July 3, 2011

SHAREHOLDERS vs. PARTNERS

Much is written these days that maligns the shareholder in favor of the less conflicted private company owners, otherwise known as partners. Well to cut to the chase, I think it’s a lot of baloney for the simple reason that self regulation, the ultimate bane of wall street, doesn’t work no matter how noble the endeavor.
Companies that tout the superiority of partnerships over shareholders often praise their civic duty. While many can bolster that claim with non-profit status, there is no evidence that suggest private companies provide more (as in count ‘em) results form direct community involvement than their public counterparts.
Public companies often get accused of pandering to public emotions when in fact the effort to be more civic minded is driven by the lure of tax advantages. Whether or not it is accurate in specific circumstances is that individuals are being monetarily rewarded for their ingenuity at the expense of those not. The end result in the minds of some is that such a reason eclipses the value of the civic effort at hand. My attitude is who cares? The number of companies who build schools, parks, zoos, museums, all over the world should be judged by their results and punishing them for the disproportionate rewarding of upper management should be a separate debate. To ignore that civic responsibility would be one of the first unintended consequences of shareholder prejudice.

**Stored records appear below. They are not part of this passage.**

compound; symmetry; case; functional; result; experiment
cubic AlSrLi3Te4; P-43m, no. 215; -; GGA-PBE; "lowest optical phonon frequency at Γ (imaginary shown as negative) 46.09 cm^-1; relative permittivity ε_r (electronic contribution, averaged over directions) 5.624; direction-averaged n(0) 2.372; Δn (n_e − n_o) 0.000"; -
InBiC3N6; R3c; -; GGA-PBEsol; lowest optical phonon frequency at Γ (imaginary shown as negative) 50.65 cm^-1; -
α-GaN; -; ε_biax = +2.4% in the (0001) plane; GFN1-xTB (tight binding); lowest optical phonon frequency at Γ (imaginary shown as negative) 95.47 cm^-1; -
orthorhombic TaLiO3; Cmcm, no. 63; -; GGA-PBEsol; "lowest optical phonon frequency at Γ (imaginary shown as negative) 66.18 cm^-1; relative permittivity ε_r (electronic contribution, averaged over directions) 3.263; direction-averaged n(0) 1.806"; TaLiO3 (R3c): electronic permittivity 4.5 (single crystal, in the basal plane, 300 K, infrared reflectivity fit), refractive index 2.176 (single crystal, n0)
cubic TiSiO4; F-43m, no. 216; -; GGA-PBEsol; "lowest optical phonon frequency at Γ (imaginary shown as negative) 18.85 cm^-1; relative permittivity ε_r (electronic contribution, averaged over directions) 2.597; direction-averaged n(0) 1.612; Δn (n_e − n_o) 0.000"; -
trigonal ordered Cd0.5Hg0.5Te; P3m1, no. 156; 2 GPa; DFT-LDA; lowest optical phonon frequency at Γ (imaginary shown as negative) 19.02 cm^-1; -
AgCuO; Cmme; -1% uniaxial strain along [001]; GGA-PBEsol; lowest optical phonon frequency at Γ (imaginary shown as negative) 34.53 cm^-1; -
tetragonal ZrSnBa2O6; P4/mmm, no. 123; -; MACE-MPA-0 (machine-learned potential); lowest optical phonon frequency at Γ (imaginary shown as negative) 72.85 cm^-1; -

Q: What does PBEsol give for thallium tetrafluoroaluminate (No. 123) (ε_[001] = +3%, uniaxial)?
A: The volume is 14.3 Å³/atom.
Experimentally, unstrained TlAlF4 (P4/mmm) has a volume of 14.36 Å³/atom (diffraction).

Task: estimate the SevenNet-0 (machine-learned potential) result for InGaN2 (P63mc) (at 8 GPa).
Answer: volume 12.4 Å³/atom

DFT results

Formula & Symmetry & Case & Theory & Softest optical mode frequency at q = 0 (negative if unstable) [cm^-1] \\
\hline
rhombohedral CaNi$_{4}$O$_{8}$ & R-3m, rhombohedral & under uniaxial strain of -1.5% in the [0001] direction, other dimensions fixed & PBEsol & 141.7 \\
DFT-r2SCAN predicts that an In atom (bonded to 5 O at 2.03 to 2.29 Å) in low-density a-InGaZnO$_{4}$ (ρ = 5.53 g/cm³) (defect-free, quenched sample 4) (remark: such values missed their lab check, which had only other elements; a learned potential made the glass) has a quadrupole coupling C_Q of ¹¹⁵In of -216 MHz and a field-gradient asymmetry η of 0.63.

Within r2SCAN on r2SCAN+rVV10 geometries, an F atom (bonded to Hf; one of 2 alike) of intact adsorbed HfF4 on Mo(110)-(2×1) with 0.5 ML of O in threefold hollow sites (0.89 nm⁻² coverage) is found to have a Bader charge of F (ground state) of -0.67 e, a Bader charge of F (with the core hole, counting its charge) of 0.05 e and an adsorbate's gain of Bader electrons with the core hole (which overstates the charge transfer) of 0.33. An In atom (bonded to 6 O; 3.38 Å from the defect) at interstitial H (charge -1; as H on metal; nearest metals Ga at 1.6 Å, In at 2.0 Å, Ga at 2.9 Å, Ga at 3.1 Å and Ga at 3.1 Å) in low-density non-crystalline InGaZnO$_{4}$ (mass density 5.24 g/cm³) was studied in r²SCAN (remark: not checked against measurements; a learned potential made the glass; usually not the lowest form at this charge; without the cell's charged background, about 0.2 eV higher per unit of positive charge; with the core hole its sign may differ), where its initial-state In 1s binding-energy shift (relative to its element's mean in the defect-free film) equals 0.08 eV and its initial-state In 1s binding-energy shift (relative to the same atom without the defect) equals -0.09 eV. Within transition-state theory on HSE06-D3(BJ)//r2SCAN+rVV10, the etch step (*O)3Si(CH3) + HF(g) + HF(g) → (*O)3SiF + CH4(g) + HF(g) (HF replacing CH3, with a second HF as the proton's relay) on a-SiO$_{2}$ with 4.1 Si-CH$_{3}$ groups/nm² (initial d(Si-O) = 1.61, 1.64, 1.66 Å and d(Si-C) = 1.84 Å at the reacting Si, 1.84 Å bond broken, cell area 1.45 nm²) (remark: r2SCAN+rVV10 missed its lab check on barriers; a higher saddle may lie on the way; may include the release of crowding strain; one patch of a glass that a learned potential made; one site of one small amorphous model) is found to have a log10 of the rate constant of crossing the barrier in s⁻¹ (from the adsorbed state, 25 °C) of -30.3, a log10 of the rate constant of crossing the barrier in s⁻¹ (from the adsorbed state, 250 °C) of -12.5 and a log10 of the rate constant of crossing the barrier in s⁻¹ (from the adsorbed state, 600 °C) of -3.1. Within HSE06-D3(BJ)//r2SCAN+rVV10, the reaction [C2H3O2]* + HfCp2Me2 → Me* + [C2H3O2]Hf(C5H5)2Me* (HfCp2Me2 = bis(cyclopentadienyl)dimethylhafnium) at a full inhibitor layer of acetic acid (bound by AcOH + OH* → C2H3O2* + H2O; 6.7 per nm²), less one molecule per cell, on a-HfO$_{2}$ (6.7 OH/nm²) (surface cell area 1.19 nm²) (remark: not checked against measurements; an unconfirmed saddle; one patch of a glass that a learned potential made) is found to have a transition-state energy (relative to the separated reactants) of 0.82 eV and an activation barrier (from the adsorbed state) of 1.59 eV. Within optB88-vdW//rev-vdW-DF2, RuO$_{3}$* dissociation to RuO$_{2}$* + O* on N/Ru(0001) with 5.9 N atoms/nm² (supercell area of 1.02 nm²) (remark: this method puts whole depositions too far uphill) is found to have a reaction energy (each species adsorbed separately) of -0.38 eV.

First-principles data

compound, system, method, remark, result
CH₂CHCCH₂* + O* -> CH₂CCHCH* + OH* on Ru (101̄5), -, r²SCAN+rVV10//rev-vdW-DF2, not checked against measurements, Δ_rE for separately adsorbed species 0.02 eV
Cu2O(100) with 5.6 bridging OH per nm² (a model of copper's native oxide), "reaction [C6H6N]* + HfCl4 → Cl* + [C6H6N]HfCl3 at a full inhibitor layer of aniline (bound by aniline + OH* → C6H6N* + H2O; 4.2 per nm²), 1.43 nm² cell", HSE06-D3(BJ)//r²SCAN+rVV10, not checked against measurements, "reaction energy including product desorption, relative to the separated reactants 0.49 eV"
a-HfO₂ with an OH site density of 6.7 sites/nm², "reaction Hf(NMe2)4 → HfC8H24N4(H)* (in which the surface's O-H bond parts, with what it took from the surface in brackets; Hf(NMe2)4 = tetrakis(dimethylamido)hafnium) at a full inhibitor layer of ethanethiol (bound by EtSH + OH* → C2H5S* + H2O; 3.3 per nm²), simulation cell cross-section 1.19 nm²", HSE06-D3(BJ)//r²SCAN+rVV10, not checked against measurements; one patch of a glass that a learned potential made, reaction energy from the separated reactants to the adsorbed products -1.45 eV
the reaction Ta(CO)* → Ta* + CO* on Al-terminated Al3Ta(110), -, optB88-vdW//rev-vdW-DF2, this method puts whole depositions too far uphill, Δ_rE for separately adsorbed species 1.28 eV
the reaction CH2C(CH2)CCH* → CH2C(CH)CCH* + H* on Ru/Si-terminated CsCl-type RuSi(110), -, optB88-vdW//rev-vdW-DF2, not checked against measurements, Δ_rE for separately adsorbed species 0.39 eV
β-Si3N4(0001) with 6.0 OH and 6.0 NH per nm², "reaction O-H* + Ru(cymene)(chd) → O-Ru(chd)(cymene·H)* (Ru(cymene)(chd) = (1,3-cyclohexadiene)(p-cymene)ruthenium), 1.50 nm² cell", optB88-vdW//r²SCAN+rVV10, not checked against measurements; the slab has a lower form, "ΔE_rxn (separated reactants → adsorbed products, surface annealed) -0.36 eV"
the reaction Co(CH3N(CH2)CH2CH2N(CH3)CH3)* → Co* + CH3N(CH2)CH2CH2N(CH3)CH3* on Co/Si-terminated CoSi(100), -, RPBE//rev-vdW-DF2, this method puts whole depositions too far uphill, Δ_rE for separately adsorbed species 0.78 eV
decomposition of surface-bound CH₂NH₂ to surface-bound CHNH₂ and hydrogen adatom on Rh(111), -, r²SCAN+rVV10//rev-vdW-DF2, not checked against measurements; the slab's lower magnetic state isn't used, Δ_rE for separately adsorbed species -0.18 eV
CH₂* + O* -> CH* + OH* on Mo (111), -, RPBE//rev-vdW-DF2, not checked against measurements, Δ_rE for separately adsorbed species 0.05 eV
amorphous CaMgSi2O6, "reaction Si-O + H2O → Si-OH + H-O of one molecule with one Si-O bond, at one 1.61 Å bond picked for a low transition state, with the attacked Si bonded to 4 O, and the leaving O to 1 Si and 3 Ca at angles of 94°, 105° and 136° to the bond", r²SCAN+rVV10, this method missed its lab check on reaction energies; a learned potential made the glass; other bonds change too; the search is unsure in glasses with a metal; the attacked bond doesn't fully break, product-state energy with the free molecule plus empty glass as the zero of energy (negative = more stable) -0.14 eV
H-passivated 4H-SiC(0001) surface with bilayer steps, "reaction H* + H* → H2(g) (recombinative desorption) at two neighbouring atoms of a step's edge (C-H and C-H), periodic surface cell, 2.62 nm²", rev-vdW-DF2//r²SCAN+rVV10, not checked against measurements; its electronic state is in doubt, "ΔE_r to the adsorbed product state, prior to desorption 4.14 eV; desorption energy of the gaseous product 0.06 eV"
reaction Al(C2H5)(dmap)* → Al(dmap)* + C2H5* on Al/Ni-terminated NiAl(110), dmap: 1-dimethylamino-2-propoxide, optB88-vdW//rev-vdW-DF2, this method puts whole depositions too far uphill, Δ_rE for separately adsorbed species 0.90 eV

DFT results

We ran PBE on the (11-20) surface of Mg2SSe [P3m1] (10.3 Å film) and found that its surface formation energy is 0.47 J/m^2.

We ran MACE-MPA-0 (machine-learned potential) on the (100) surface of CdZn4Se5 [I-4m2] (8.2 Å film) and found that its surface formation energy is 0.30 J/m^2.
Simulation summary

hexagonal BaAuIn (P-62m)
functional: r²SCAN
mean Bader basin volume (Ba): 27.3 Å³
mean Bader basin volume (Au): 32.1 Å³
mean Bader basin volume (In): 28.6 Å³

hexagonal Sc4GaSnN2 (P-6m2)
functional: r²SCAN
states at the Fermi level per eV per atom of its element (Sc 3d): 0.68
states at the Fermi level per eV per atom of its element (Ga 4s): 0.030
states at the Fermi level per eV per atom of its element (Ga 4p): 0.34
states at the Fermi level per eV per atom of its element (Sn 5s): 0.018
states at the Fermi level per eV per atom of its element (Sn 5p): 0.16
states at the Fermi level per eV per atom of its element (N 2p): 0.028

orthorhombic La2EuB2N4 (Immm)
functional: r²SCAN
nearest neighbours (B–N): 1.46 Å
nearest neighbours (La–N): 2.53 Å
nearest neighbours (Eu–N): 2.72 Å

cubic AgSeF6 (Fm-3m)
functional: r²SCAN
wavelength (dip in reflectance): 450 nm
reflectance (dip in reflectance): 0.0 %

monoclinic C9H10N2OS (P21)
functional: r2SCAN+rVV10
field gradient Vzz (O): 14.3 ×10²¹ V/m²
field gradient's asymmetry (O): 0.09
quadrupole coupling size (O): 8.87 MHz
highest NQR line (O): 2.66 MHz
field gradient Vzz (S): 2.95 ×10²¹ V/m²
field gradient's asymmetry (S): 0.40

cubic BaNiGe (P213)
functional: r²SCAN
volume: 23.6 Å³/atom
experimental value: BaNiGe (Pnma): volume 25.03 Å³/atom (293 K, diffraction)

tetragonal Sr2CaAu2 (P4/mbm)
functional: r²SCAN
electrons per atom (filled shells, Au 5d): 9.9
band centre from the Fermi level (filled shells, Au 5d): -4.71 eV

Cu3Al (Immm)
functional: r²SCAN
remark: metallic, and in good metals electrons carry most of the heat
bulk over shear modulus: 3.56
longitudinal sound speed: 5.27 km/s
transverse sound speed: 2.38 km/s
mean sound speed: 2.69 km/s
Debye temperature: 349 K
minimum lattice thermal conductivity: 1.1 W/(m K)

tetragonal WPd9Cu2 (P4/mmm)
functional: r²SCAN
volume: 14.4 Å³/atom

tetragonal Ag5Sb4 (I4/mmm)
functional: r²SCAN
electrons per atom (filled shells, Ag 4d): 9.8
band centre from the Fermi level (filled shells, Ag 4d): -5.03 eV
electrons per atom (filled shells, Sb 5s): 1.9
band centre from the Fermi level (filled shells, Sb 5s): -9.07 eV
electrons per atom (filled shells, Sb 5p): 3.5
band centre from the Fermi level (filled shells, Sb 5p): -3.12 eV

tetragonal SrLaMn2O6 (I-42m)
functional: r2SCAN+U
computed band gap: 0.00 eV

tetragonal LaCmV2O8 (I-4m2)
functional: r²SCAN
formation energy: -3.22 eV/atom

ThTl3 (Pm-3m)
functional: r²SCAN
computed band gap with spin-orbit coupling: 0.00 eV
experimental value: band gap 0 eV (a metal, no gap)

GdYbV2O8 (I-4m2)
functional: r²SCAN
electrons per atom (filled shells, Yb 4f): 13
band centre from the valence band top (filled shells, Yb 4f): -1.27 eV
electrons per atom (filled shells, V 3d): 2.9
band centre from the valence band top (filled shells, V 3d): -3.06 eV
electrons per atom (filled shells, O 2p): 4.8
band centre from the valence band top (filled shells, O 2p): -1.99 eV

WTeO6 (P21/c)
functional: r²SCAN
formation energy: -1.60 eV/atom

orthorhombic HfTi2Al3 (Cmmm)
functional: r²SCAN
electrons per atom (filled shells, Hf 5d): 3.4
band centre from the Fermi level (filled shells, Hf 5d): -1.99 eV
electrons per atom (filled shells, Ti 3d): 2.9
band centre from the Fermi level (filled shells, Ti 3d): -1.53 eV
electrons per atom (filled shells, Al 3p): 2.4
band centre from the Fermi level (filled shells, Al 3p): -3.04 eV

Computed values

- AlInB10As12 (space group Cm): DFT-PBE (remark: doubtful: the gap is so narrow that the bands may be inverted) directionally averaged hole effective mass (harmonic mean) 0.299 m0
- CdZnGeS₄ (space group Imma): DFT-r2SCAN directionally averaged hole effective mass (harmonic mean) 1.106 m0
First-principles data

Compound; Symmetry; Method; Enthalpy of formation [eV/atom]
orthorhombic Mn2CoO4; Imma; r2SCAN+U+rVV10; -1.8
YPdSi; P4/nmm; DFT-r2SCAN; -0.9
monoclinic SbTe4SI3; P2_1/m; r2SCAN+D4; -0.2
KCaBi; P4/nmm; r2SCAN+rVV10; -0.9
Sr2LaVO6; Cmc21; DFT-PBE; -3.0
orthorhombic Na2H3F5; Amm2; DFT-HSE06; -2.2
Mn6NiSb6; P-62m; DFT-r2SCAN; -0.2
rhombohedral VInI3; R-3; r2SCAN+rVV10; -0.6
hexagonal Ir2CoGdB2; P6_222; DFT-r2SCAN; -0.6
tetragonal PtBa2O2; I4/mmm; DFT-r2SCAN; -2.2
trigonal Ta2MgBa3O9; P-3m1; r2SCANh; -3.3
orthorhombic ScH6B; Pban; DFT-PBE; -0.3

Computed values

## RuReTa2 (Fm-3m, #225)
r2SCAN results
formation energy: -0.44 eV/atom

## Mo3W2Ta4 (P-3m1, #164)
r2SCAN results
formation energy: -0.15 eV/atom

## Sn3CrCu8Se4S8 (Cm, #8)
r2SCAN results
formation energy: -0.41 eV/atom

## MoNi2Ir (Pnma)
r2SCAN results
formation energy: -0.17 eV/atom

Now is anybody not aware that non-profit organizations, particular those most well known, pay their executives corporate sized salaries. Mind you it’s done more or less according tot the same models used by public corporations. It’s also defended the same way, often insisting that high salaries insure the loyal retention of the best and the brightest of available workers. Partners as a means of ensuring a higher degree of social democracy, referred occasionally as employee owned, are not all created equal. Private companies have the same shareholder hierarchies that public companies do, whether they do business on the retail or multi-national platform a non profit institution, the successful ones anyway make enormous profits, they simply give them to the interests that they serve. The employees of those institutions often give shielded perhaps by their company’s philanthropic umbrella. Those interests at the pubic corporations are the employees, who are often accosted along with their companies and through guilt are giving money to an effort which noble, is often one they can’t afford.